Having missed the opportunity to join the Royal Navy, I attended Durham University to study Law, English and Psychology. Fast forwarding through travel and completing articles at Gray’s Inn, I answered an advert in The Times for a marine/shipping lawyer – ‘no previous experience required’. The rest, as they say, is history.
My interest in autonomous ships lies in the legal and regulatory challenges that a new concept of ships/shipping will bring. Robotics and autonomy pose fundamental questions for regulators.
My experience in loss prevention, legal risk management and (re)insurance of maritime trade/transport led me to join the government’s Maritime Autonomous Surface Ships Regulatory Working Group in January 2016. Arguably, the last major revolution in international shipping law involved the ‘rules of the road’ in the 1830s, when steamships were sailing among wooden sailing ships and rowing boats. Autonomous, unmanned and remotely controlled ships are being constructed in Asia, Europe and the US. There is no appropriate framework for these ships in international waters. Technology is moving at a much faster pace than regulation. A brave new world of cybersecurity and data protection also has to be addressed.
Clarification of the international legal and regulatory framework is urgently required, as was recognised by the nation states of the Maritime Safety Committee in 2017, following a paper led by the UK, of which I was one of the editors.
Surprisingly, there is no generally agreed definition of a ‘ship’. This has systemic repercussions for past and future legislation, especially where new technologies are being addressed. Under many different international legal instruments alongside ‘ships’ and ‘shipping’, there are references to ‘seagoing vessels’ and ‘waterborne craft’, which urgently require clarification.
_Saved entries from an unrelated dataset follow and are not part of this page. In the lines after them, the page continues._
First-principles data

When RhNiAg4 (space group Pmmm, No. 47) is calculated with BLYP, the N(E) within ~0.2 eV of EF is 0.761 states/eV per atom, the electron spin polarization in an energy window around EF is -19.09 % and the maximum local spin moment is 0.449 μB.
We ran PET-OMat-S+D3(BJ) (machine-learned potential) on Bi3S3O2 (space group I4/mmm, No. 139) (ε_biax = +2.4% in the (001) plane, all other strains zero) and found that its strain energy per atom is 14.91 meV atom⁻¹ and its half-trace of the in-plane stress tensor (compression negative) is 4.565 GPa.
We ran WC on Mg3CdO4 (space group P3m1, No. 156) and found that its directionally averaged hole effective mass (harmonic mean) is 1.058 m_0.
We ran GGA-PBEsol on Pd3O8 (space group R-3, No. 148) and found that its N(E) within ~0.4 eV of EF is 0.512 states/eV per atom, its elastic stiffness constant C11 is 204.8 GPa, its elastic stiffness constant C12 is 140.3 GPa, its elastic stiffness constant C13 is 84.44 GPa, its elastic stiffness constant C33 is 168.4 GPa and its elastic stiffness constant C44 is 3.01 GPa.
According to GGA-PBEsol, Cs$_2$PoI$_6$ (Fm$\bar{3}$m, No. 225) has an E$_{form}$ of -1.1 eV/atom.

trigonal TiSi2C3 [P3m1, trigonal] | DFT (r2SCAN) (remark: without LO-TO splitting) | highest zone-center phonon: 834 cm⁻¹
trigonal InSiCN [P3m1, trigonal] | DFT (LDA) (remark: without LO-TO splitting) | highest zone-center phonon: 819 cm⁻¹
rhombohedral Mg2CdZnSe4 [R3m, rhombohedral], constrained to the Mg2CdZnS4 lattice | DFT (r2SCAN) (remark: without LO-TO splitting) | highest zone-center phonon: 385 cm⁻¹
CaF2 [Fm-3m], -2% uniaxial strain along [110] | DFT-PBEsol (remark: without LO-TO splitting) | highest zone-center phonon: 327 cm⁻¹; vs measured: unstrained CaF2 (fluorite, Fm-3m): highest zone-centre phonon = 323 cm⁻¹ (single crystal, 300 K, Raman spectroscopy)
trigonal NaAgPtBr6 [P312, trigonal] | hybrid DFT (HSE06) (remark: without LO-TO splitting) | highest zone-center phonon: 230 cm⁻¹
cubic Au3TaTe4 [P-43m, cubic] | PET-OMat-S (machine-learned potential) (remark: without LO-TO splitting) | highest zone-center phonon: 183 cm⁻¹
hexagonal HfSi2 [P6_222, hexagonal], constrained to the VSi2 lattice | DFT-PBEsol (remark: without LO-TO splitting) | highest zone-center phonon: 485 cm⁻¹
trigonal ordered ZnSe0.25Te0.75 [P3m1, trigonal] | hybrid DFT (HSE06) (remark: without LO-TO splitting) | highest zone-center phonon: 219 cm⁻¹
orthorhombic YSc2AlN4 [Cmmm, orthorhombic] | PET-OMat-S (machine-learned potential) (remark: without LO-TO splitting) | highest zone-center phonon: 625 cm⁻¹
tetragonal ScAsSe [I4/mmm, tetragonal] | DFT-PBEsol (remark: without LO-TO splitting) | highest zone-center phonon: 226 cm⁻¹
monoclinic Al3GaS4Se2 [Cm, monoclinic] | DFT-PBEsol (remark: without LO-TO splitting) | highest zone-center phonon: 485 cm⁻¹
tetragonal Mn2CoZn [P4mm, tetragonal], (100)-plane biaxial strain: -1.5% | DFT-PBEsol (remark: doubtful; without LO-TO splitting) | highest zone-center phonon: 275 cm⁻¹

{"compound": "In2AlAs2Sb", "space_group": "Imm2", "system": "(100) face, t_film = 8.7 Å", "method": "DFT-PBE", "ionization potential [eV]": 4.86}
{"compound": "GaSb", "system": "(11-20) film, about 8 Å thick", "method": "DFT-HSE06", "ionization potential [eV]": 5.10}
{"compound": "InGaSbAs", "space_group": "P3m1", "system": "(11-20) surface, 8.7 Å film", "method": "SCAN", "ionization potential [eV]": 5.06}
{"compound": "Hf2ZrS2Se4", "space_group": "Cm", "system": "2D sheet, thickness of 2 layers", "method": "r²SCAN+rVV10", "remark": "doubtful", "ionization potential [eV]": 5.89}
{"compound": "ordered Cd0.5Zn0.5Te", "space_group": "P3m1", "system": "(11-20) face, t_film = 13.3 Å", "method": "DFT-PBEsol", "ionization potential [eV]": 5.23}
{"compound": "hexagonal GaS", "system": "2D sheet, thickness 1 layer", "method": "vdW-DF2", "ionization potential [eV]": 6.48, "experiment": "GaS (P63/mmc): ionisation energy = 6.5 eV (ultraviolet photoemission in ultrahigh vacuum)"}
{"compound": "Mg2ZnO3", "system": "slab cut parallel to the (10-10) plane, approximately 10 Å thick, {211} in cubic notation", "method": "PBE+D3", "ionization potential [eV]": 4.08}
{"compound": "tiemannite (HgSe)", "system": "(110) face, t_film = 8.7 Å", "method": "DFT-r2SCAN", "ionization potential [eV]": 5.54, "experiment": "HgSe (F-43m): ionisation energy = 5.8 eV (photoelectric threshold)"}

First-principles data

Calculations on Hg-site In in Cs2HgF5 in No. 123 (1 in 4) with HISS (remark: doubtful: the cells may differ in a second way, such as a distortion that only some of them made, so their differences needn't come from the stated change) yield a density of states within about 0.4 eV of the Fermi level of 0.182 states/eV per atom. Calculations on a neutral N vacancy (site 2 of 3) in ZrTi7N8 in Cmmm (32-atom cell) with HISS yield a density of states within about 0.4 eV of the Fermi level of 0.325 states/eV per atom. With r2SCAN+D3(BJ)-ATM, we obtain for C-site Si in TiNbGaC in No. 187 (12.5% Si) a density of states within about 0.4 eV of the Fermi level of 0.339 states/eV per atom. With PBEsol, we obtain for Hf2Nb16C15 in No. 1 (close pair) a density of states within about 0.4 eV of the Fermi level of 0.307 states/eV per atom. With r2SCAN, we obtain for neutral antisite Ga on the Hf sublattice (site 1 of 2) in Hf4GaAsN2 in No. 187 (32-atom cell) a density of states within about 0.4 eV of the Fermi level of 0.303 states/eV per atom. Calculations on Ti-site Zr (site 2 of 3) in ordered Hf0.25Ti0.75N in No. 12 (1 in 18) with r2SCAN yield a density of states within about 0.4 eV of the Fermi level of 0.400 states/eV per atom. Calculations on Hf3TiN in No. 38 with optB86b-vdW yield a density of states within about 0.4 eV of the Fermi level of 0.782 states/eV per atom. Calculations on Ba3PbV2O8 in No. 38 with PBEsol yield a density of states within about 0.4 eV of the Fermi level of 0.348 states/eV per atom, a spin polarisation near the Fermi level of 72.14 %, a largest spin moment on one atom of 0.645 μB and an energy of mixing from Ba2VO4 and Pb2VO4 in the I4/mmm structure of -2.819 meV/atom. With r2SCAN, we obtain for Ge-site Ga (4-fold site) in Sr2Au4Ge3As in No. 21 (1 in 9) a density of states within about 0.4 eV of the Fermi level of 0.366 states/eV per atom. With HSE06, we obtain for Co-site Sb in dicobalt carbide in No. 58 (1 in 16) a density of states within about 0.4 eV of the Fermi level of 0.397 states/eV per atom. Calculations on Lu substituting for Y in YCo2Ga2 in I4/mmm (1 in 5) with HSE06 yield a density of states within about 0.4 eV of the Fermi level of 0.349 states/eV per atom. Calculations on a neutral Fe vacancy (site 2 of 3) in Fe3Co in No. 129 (32-atom cell) with r2SCAN yield a density of states within about 0.4 eV of the Fermi level of 0.484 states/eV per atom, a spin polarisation near the Fermi level of -47.35 %, a net spin moment of the cell of 76.81 μB and a largest spin moment on one atom of 3.005 μB. With PBEsol, we obtain for a neutral Au-on-Pd antisite in Pd6AuSn12 in R-3 (38-atom cell) (remark: doubtful) a density of states within about 0.4 eV of the Fermi level of 0.471 states/eV per atom. Calculations on Zr4IrGa in No. 97 with LAK yield a density of states within about 0.4 eV of the Fermi level of 0.935 states/eV per atom. With HISS, we obtain for a neutral In vacancy in Mg6In2N in No. 225 (72-atom cell) a density of states within about 0.4 eV of the Fermi level of 0.328 states/eV per atom. With HSE06, we obtain for Br-site Se in palladium bromide in No. 136 (6.25% Se) a density of states within about 0.4 eV of the Fermi level of 0.215 states/eV per atom.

DFT results

1. zircon (ZrSiO4), ion: O, by: vacancy, directions: 1: a learned potential (on structures that it relaxed and DFT didn't) (remark: here with no correction for the supercell's size) migration barrier for O by vacancies along the easiest path, by a learned potential 1.41 eV
2. monoclinic Li2 Na2 O6 Te1 Zn1 (#12), ion: O, by: vacancy, directions: 1: a learned potential (on structures that it relaxed and DFT didn't) migration barrier for O by vacancies along the easiest path, by a learned potential 2.41 eV
3. trigonal Al1 La1 O6 Te1 (#163), ion: O, by: vacancy, directions: 1: a learned potential (on structures that it relaxed and DFT didn't) migration barrier for O by vacancies along the easiest path, by a learned potential 1.87 eV
4. AgTaO3 (R-3c), ion: O, by: vacancy, directions: 1: a learned potential (on structures that it relaxed and DFT didn't) migration barrier for O by vacancies along the easiest path, by a learned potential 0.61 eV
5. monoclinic Ba1 La1 Li1 O6 W1 (#7), ion: O, by: vacancy, directions: 1: a learned potential (on structures that it relaxed and DFT didn't) migration barrier for O by vacancies along the easiest path, by a learned potential 1.33 eV
6. ZrGeO4 (I41/a), ion: O, by: vacancy, directions: 1: a learned potential (on structures that it relaxed and DFT didn't) migration barrier for O by vacancies along the easiest path, by a learned potential 1.38 eV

First-principles data

* ZrTiGe₂Si₂ (space group F222, orthorhombic): GGA-PBEsol formation energy per atom -0.59 eV atom⁻¹
* NbP (niobium phosphide) (space group P6₃/mmc, hexagonal), initially NiAs-type: RPBE formation energy per atom -0.95 eV atom⁻¹
* intermetallic Cu₃Fe₂Ni₅ (space group P4/mmm, tetragonal): GGA-PBEsol (remark: doubtful: it includes the strain energy of another functional's geometry) formation energy per atom 0.08 eV atom⁻¹
* BaPtGe (barium platinum germanide) (space group P2₁3, cubic): GGA-PBEsol formation energy per atom -0.89 eV atom⁻¹
* NbSeTe (space group P3m1, trigonal): r²SCAN (remark: doubtful: it includes the strain energy of another functional's geometry) formation energy per atom -0.70 eV atom⁻¹
* ZrMoN₂ (zirconium molybdenum nitride) (space group P3̄m1, trigonal): WC (remark: doubtful: it includes the strain energy of another functional's geometry) formation energy per atom -1.22 eV atom⁻¹
* intermetallic YGa₂ (space group P6/mmm, hexagonal): BLYP formation energy per atom -0.59 eV atom⁻¹; vs experiment: formation enthalpy = -204.3 kJ/mol (powder, high-temperature direct synthesis calorimetry)
* α-PbO2-type SnO2 (space group Pbcn): r²SCAN (remark: doubtful: it includes the strain energy of another functional's geometry) formation energy per atom -1.87 eV atom⁻¹; vs experiment: SnO2 (tetragonal, P42/mnm): formation enthalpy = -581 kJ/mol (293 K)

{"compound": "TaNbC2(11-20) surface", "space_group": "P-6m2", "system": "7.4 Å thin film", "method": "DFT (PBEsol)", "work function Φ [eV]": 4.18}
{"compound": "TiGeSi(1 1 0) surface", "space_group": "F222", "system": "4.2 Å thin film", "method": "DFT-LDA", "work function Φ [eV]": 3.95}
{"compound": "AgSe(1 1 0) surface", "space_group": "F-43m", "system": "6.2 Å thin film", "method": "DFT (PBE)", "work function Φ [eV]": 5.69}
{"compound": "HfNbC2", "space_group": "P4/mmm", "system": "(110) surface, 6.8 Å film", "method": "DFT (PBEsol)", "work function Φ [eV]": 3.44}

{"formula": "Ti2ZnBi", "sg": "P4/mmm", "case": "(110)-oriented surface", "xc": "r²SCAN", "electron work function [eV]": 4.1}
{"formula": "Pt4Ge", "sg": "Cmmm", "case": "(111)-oriented surface", "xc": "r²SCAN", "electron work function [eV]": 5.2}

Computed values

Q: What does r2SCAN+rVV10 give for Bi2ZrSnS6 (Pmn21)?
A: The magnetic moment is 0.00 μB/atom.

Task: estimate the r2SCANh result for CrRuO4 (I41md).
Answer: magnetic moment 0.00 μB/atom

Computed values

Co2AlSi2 [P-3m1], Ti substituting for Al, 1 in 6 / r2SCAN+SOC / electronic density of states near the Fermi level (within about 0.4 eV) 0.314 states/eV per atom
Mn4CrSe8 [R-3m] / BEEF-vdW / electronic density of states near the Fermi level (within about 0.4 eV) 0.546 states/eV per atom / DOS spin polarization near E_F -19.45 % / largest on-site spin moment 3.964 μ_B
Zr3S4Te2 [P3m1] / DFT (LDA) / electronic density of states near the Fermi level (within about 0.4 eV) 0.269 states/eV per atom
SrCuSb [P6_3/mmc, no. 194] / LDA+SOC / electronic density of states near the Fermi level (within about 0.4 eV) 0.254 states/eV per atom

Computed values

Q: What does ωB97M(2)//PBE0-D3(BJ) give for the gas-phase reaction PtMe2(cod) + H2O → PtMe(OH)(cod) + CH4 (cod: 1,5-cyclooctadiene) (remark: not checked against measurements; the barrier from the reactants' complex may be much higher)?
A: The apparent enthalpy barrier of the single step at 298 K, relative to infinitely separated reactants is 128.4 kJ/mol.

Calculated properties

## La₄Pd₃Zn (Pmm2)
r²SCAN results
nearest neighbours (Pd–Zn): 2.84 Å
nearest neighbours (La–Pd): 3.03 Å
nearest neighbours (Pd–Pd): 3.03 Å

## Zr3Fe2Co (P4/mmm)
r²SCAN results
reflectance (450 nm): 49 %
reflectance (550 nm): 52 %
reflectance (633 nm): 53 %
reflectance (650 nm): 52 %

## BaVMo₂O₈ (P-3m1)
r2SCAN+U results
net magnetic moment: 0.2 μB per atom

## Pt₃P₂S₈ (P-3m1)
r2SCAN+rVV10 results
mean electron effective mass: 0.73 electron masses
Nb (bcc) sigma-5 (210)[001] symmetric tilt boundary containing C, most stable site, one solute atom per 0.98 nm² / r²SCAN / shortest C-Nb distance from the solute 2.25 Å / Bader partial charge of the C impurity atom -1.80 e / V_Vor(C solute) 10.8 Å3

I am working with the Institute of Maritime Law at Southampton University, and the Comité Maritime International on ‘nautical nomenclature’. Analysing the different definitions used in 50 or more different International Maritime Organization legal instruments used by 172 nation states, we expect to publish our findings in the spring.
Being an after-the-event insurance underwriter offered a fascinating insight into the legal profession. For example, I had the responsibility of underwriting the whole of Carter-Ruck’s commercial account, which included all insured claims then being made by their clients.
I have a particular interest in access to justice for meritorious claims made by impecunious claimants (and defendants from time to time), in circumstances where legal aid is almost non-existent.
As a commercial litigator interested in dispute resolution, my highlights have been when instructed by a client to clarify or to make new law in the Admiralty/Commercial Court.